The probabilistic model of species co-occurrence is a straightforward way of testing the statistical significance of species co-occurrence patterns.  This paper (Veech_2006_J_Biogeography) was an intial step in developing the probabilistic model, although it still relied on data randomization (i.e., null models) to test for non-random co-occurrence between species. The model was more fully developed and presented in these papers (Veech_2013_GEB and Veech_2014_J_Biogeography) as an entirely analytical solution that does not require data randomization and statistical distributions. The model relies solely on basic probability theory that involves combinatorics. For a given observed frequency of co-occurrence of two species among a set of sampling or survey sites, the model provides the probability that two species would co-occur at a greater (or lesser) number of  sites if they were distributed independently of one another.  In this way, the model can be used to identify species pairs that are positively, negatively, and randomly associated. The model is essentially equivalent to Fisher’s exact test, developed in the early 1920s by the famous statistician Sir Ronald Fisher.  Although the FET has been around awhile, it had previously rarely been used to test for non-random species associations. Daniel Griffith, Charlie Marsh, and I developed an R package, co-occur, for running the model (test) and displaying graphical results (see Griffith_et_al_2016). The package continues to be very widely used, including in applications beyond just ecological studies.

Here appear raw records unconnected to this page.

First-principles data

B2GP-PLYP-D3(BJ)//ωB97X-D3(BJ) gives gaseous V(NH2)4 (name: tetraamidovanadium) (remark: not checked against measurements) a first vertical ionization energy of 6.98 eV, an IP_ad of 6.36 eV, an electron affinity E(optimized neutral) − E(optimized anion) of 0.42 eV and a vertical detachment energy (VDE) of the anion of 1.00 eV.

B2GP-PLYP-D3(BJ)//ωB97X-D3(BJ) gives gaseous Ta(OH)2 (name: dihydroxotantalum) (remark: not checked against measurements; a ground state's spin is unsure; spin-contaminated) a first vertical ionization energy of 7.09 eV, an IP_ad of 6.93 eV, an EA_v of 0.24 eV and an electron affinity E(optimized neutral) − E(optimized anion) of 0.38 eV.

ωB97M-V//ωB97X-D3(BJ) gives gaseous Ni(CO)3(py) (name: tricarbonyl(pyridine)nickel) (remark: not checked against measurements; the double hybrid and the other functionals disagree) a first vertical ionization energy of 7.05 eV and an IP_ad of 6.41 eV.

r2SCAN-D4//ωB97X-D3(BJ) gives gaseous BMe2(OtBu) (name: (tert-butoxy)dimethylborane) (remark: not checked against measurements) a first vertical ionization energy of 9.31 eV and an IP_ad of 8.74 eV.

B2GP-PLYP-D3(BJ)//ωB97X-D3(BJ) predicts that gaseous CCl2I2 (name: dichlorodiiodomethane) has a first vertical ionization energy of 9.24 eV.

CCSD(T)//ωB97X-D3(BJ) predicts that gaseous Ir(OH)2 (name: dihydroxoiridium) (remark: not checked against measurements; a ground state's spin is unsure) has a first vertical ionization energy of 9.07 eV, an IP_ad of 8.46 eV, an EA_v of 1.61 eV and an electron affinity E(optimized neutral) − E(optimized anion) of 2.00 eV.

PBE0-D3(BJ)//ωB97X-D3(BJ) predicts that gaseous GeMe2(NMe2) (name: (dimethylamido)dimethylgermanium) (remark: not checked against measurements) has a first vertical ionization energy of 6.61 eV, an IP_ad of 5.70 eV, an EA_v of 0.49 eV, an electron affinity E(optimized neutral) − E(optimized anion) of 1.18 eV and a vertical detachment energy (VDE) of the anion of 1.98 eV.

CCSD(T)//ωB97X-D3(BJ) gives gaseous Rh(MeCp) (name: (methylcyclopentadienyl)rhodium) (remark: not checked against measurements) a first vertical ionization energy of 6.39 eV, an IP_ad of 6.20 eV, an EA_v of 0.73 eV, an electron affinity E(optimized neutral) − E(optimized anion) of 0.76 eV and a vertical detachment energy (VDE) of the anion of 0.81 eV.

r2SCAN-D4//ωB97X-D3(BJ) gives gaseous MeNHNH2 (name: methylhydrazine) (remark: this method's mean absolute error is over its lab check's limit) a first vertical ionization energy of 9.13 eV.

B2GP-PLYP-D3(BJ)//ωB97X-D3(BJ) predicts that gaseous SiHF3 (name: trifluorosilane) has a first vertical ionization energy of 14.39 eV and an IP_ad of 12.81 eV.

PBE0-D3(BJ)//ωB97X-D3(BJ) gives gaseous CdH (name: cadmium monohydride) (remark: not checked against measurements) a first vertical ionization energy of 7.63 eV, an IP_ad of 7.61 eV, an EA_v of 0.80 eV, an electron affinity E(optimized neutral) − E(optimized anion) of 0.92 eV and a vertical detachment energy (VDE) of the anion of 1.00 eV.

r2SCAN-D4//ωB97X-D3(BJ) gives gaseous Si(NCO) (name: (isocyanato)silicon) (remark: not checked against measurements) a first vertical ionization energy of 7.25 eV, an IP_ad of 7.10 eV, an EA_v of 1.28 eV, an electron affinity E(optimized neutral) − E(optimized anion) of 1.39 eV and a vertical detachment energy (VDE) of the anion of 1.56 eV.

PBE0-D3(BJ)//ωB97X-D3(BJ) predicts that gaseous CuI (name: copper monoiodide) (remark: includes a large, rough spin-orbit shift) has a first vertical ionization energy of 8.80 eV.

B2GP-PLYP-D3(BJ)//ωB97X-D3(BJ) predicts that gaseous CoCl(tmeda) (name: chloro(tetramethylethylenediamine)cobalt) (remark: not checked against measurements) has a first vertical ionization energy of 5.89 eV and an IP_ad of 5.70 eV.

ωB97M-V//ωB97X-D3(BJ) gives gaseous SeBr (name: selenium monobromide) (remark: not checked against measurements) a first vertical ionization energy of 9.21 eV, an IP_ad of 9.13 eV, an EA_v of 2.29 eV, an electron affinity E(optimized neutral) − E(optimized anion) of 2.41 eV and a vertical detachment energy (VDE) of the anion of 2.49 eV.

r2SCAN-D4//ωB97X-D3(BJ) gives gaseous nPrCOOH (name: butyric acid) (remark: this method's mean absolute error is over its lab check's limit) a first vertical ionization energy of 10.12 eV.

r2SCAN-D4//ωB97X-D3(BJ) predicts that gaseous C2F3 (name: trifluorovinyl radical) (remark: not checked against measurements) has a first vertical ionization energy of 10.20 eV, an EA_v of 1.29 eV and a vertical detachment energy (VDE) of the anion of 2.74 eV.

CCSD(T)//ωB97X-D3(BJ) gives gaseous GeF(OH)2 (name: fluorodihydroxogermanium) (remark: not checked against measurements) a first vertical ionization energy of 9.61 eV, an IP_ad of 8.34 eV, an EA_v of 2.03 eV, an electron affinity E(optimized neutral) − E(optimized anion) of 2.90 eV and a vertical detachment energy (VDE) of the anion of 3.79 eV.

r2SCAN-D4//ωB97X-D3(BJ) gives gaseous Si(iPr)F2 (name: difluoro(isopropyl)silicon) (remark: not checked against measurements) a first vertical ionization energy of 8.53 eV, an IP_ad of 7.50 eV, an EA_v of 0.83 eV and a vertical detachment energy (VDE) of the anion of 1.99 eV.

r2SCAN-D4//ωB97X-D3(BJ) gives gaseous CHClI2 (name: chlorodiiodomethane) (remark: this method's mean absolute error is over its lab check's limit) a first vertical ionization energy of 9.00 eV.

ωB97M-V//ωB97X-D3(BJ) predicts that gaseous RuFCl2 (name: dichlorofluororuthenium) (remark: not checked against measurements) has a first vertical ionization energy of 10.19 eV, an EA_v of 2.95 eV, an electron affinity E(optimized neutral) − E(optimized anion) of 3.58 eV and a vertical detachment energy (VDE) of the anion of 4.32 eV.

ωB97M-V//ωB97X-D3(BJ) gives gaseous AlH(OH2) (name: aquahydridoaluminium) (remark: not checked against measurements; a structure keeps a stray imaginary mode) a first vertical ionization energy of 7.10 eV, an IP_ad of 6.88 eV and an AEA (anion consists of loosely bound fragments) of 0.08 eV.

r2SCAN-D4//ωB97X-D3(BJ) predicts that gaseous Zn(MeCp)2 (name: bis(methylcyclopentadienyl)zinc) (remark: not checked against measurements) has a first vertical ionization energy of 7.12 eV, an IP_ad of 6.92 eV, an adiabatic electron affinity (AEA) for forming the rearranged anion of 0.55 eV and a VDE of the anion after isomerisation of 1.86 eV.

B2GP-PLYP-D3(BJ)//ωB97X-D3(BJ) gives gaseous HiPr-fmd (name: N,N'-diisopropylformamidine) a first vertical ionization energy of 8.24 eV and an IP_ad of 7.92 eV.

CCSD(T)//ωB97X-D3(BJ) predicts that gaseous ZrH2Cl (name: chlorodihydridozirconium) (remark: not checked against measurements; a structure keeps a stray imaginary mode) has a first vertical ionization energy of 7.91 eV, an IP_ad of 7.49 eV and an EA_v of 0.84 eV.

B2GP-PLYP-D3(BJ)//ωB97X-D3(BJ) predicts that gaseous ZrCl2 (name: zirconium dichloride) (remark: not a one-electron transition, so may not be a spectrum's first strong band) has a first vertical ionization energy of 7.51 eV.

r2SCAN-D4//ωB97X-D3(BJ) predicts that gaseous Zr(OiPr)3 (name: triisopropoxozirconium) (remark: not checked against measurements) has a first vertical ionization energy of 5.87 eV, an IP_ad of 5.59 eV, an EA_v of 0.11 eV, an electron affinity E(optimized neutral) − E(optimized anion) of 0.19 eV and a vertical detachment energy (VDE) of the anion of 0.20 eV.

PBE0-D3(BJ)//ωB97X-D3(BJ) predicts that gaseous CoF2(OH) (name: difluoro(hydroxo)cobalt) (remark: not checked against measurements) has a first vertical ionization energy of 11.79 eV, an EA_v of 2.67 eV, an electron affinity E(optimized neutral) − E(optimized anion) of 3.12 eV and a vertical detachment energy (VDE) of the anion of 3.69 eV.

PBE0-D3(BJ)//ωB97X-D3(BJ) gives gaseous Al(EtCp)Me2 (name: (ethylcyclopentadienyl)dimethylaluminium) (remark: not checked against measurements) a first vertical ionization energy of 7.66 eV and an IP_ad of 7.47 eV.

B2GP-PLYP-D3(BJ)//ωB97X-D3(BJ) gives gaseous TaH2Cl3 (name: trichlorodihydridotantalum) (remark: not checked against measurements) a first vertical ionization energy of 10.59 eV, an IP_ad (cation rearranges during geometry optimization) of 8.40 eV, an EA_v of 1.41 eV, an electron affinity E(optimized neutral) − E(optimized anion) of 1.74 eV and a vertical detachment energy (VDE) of the anion of 2.05 eV.

ωB97M-V//ωB97X-D3(BJ) gives gaseous Et2O (name: diethyl ether) a first vertical ionization energy of 9.66 eV and an IP_ad of 9.34 eV.

ωB97M-V//ωB97X-D3(BJ) predicts that gaseous GaH(AsH3) (name: (arsine)hydridogallium) (remark: not checked against measurements) has a first vertical ionization energy of 7.86 eV, an IP_ad of 7.45 eV, an EA_v of 0.06 eV, an electron affinity E(optimized neutral) − E(optimized anion) of 0.14 eV and a vertical detachment energy (VDE) of the anion of 0.26 eV.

In another collaboration, Giovanni Strona (now at the University of Helsinki) and I modified the model such that it can be used to examine whether two species share a greater or lesser number of “partner” species than would be expected by random or chance interaction. In this way, the model forms the basis of a new metric for measuring structure in ecological networks. Giovanni came up with this idea several years ago and recruited me to help out. We have published several papers describing the metric (Strona_and_Veech_MEE_2015, Strona_and_Veech_2017).

In a separate collaboration, Dan McGarvey (Virginia Commonwealth University) used the probabilistic model to build and analyze fish co-occurrence networks. The extent to which a pair of species co-occurs at a given number of sampling or survey sites can be used to link the species in a network (McGarvey and Veech 2018).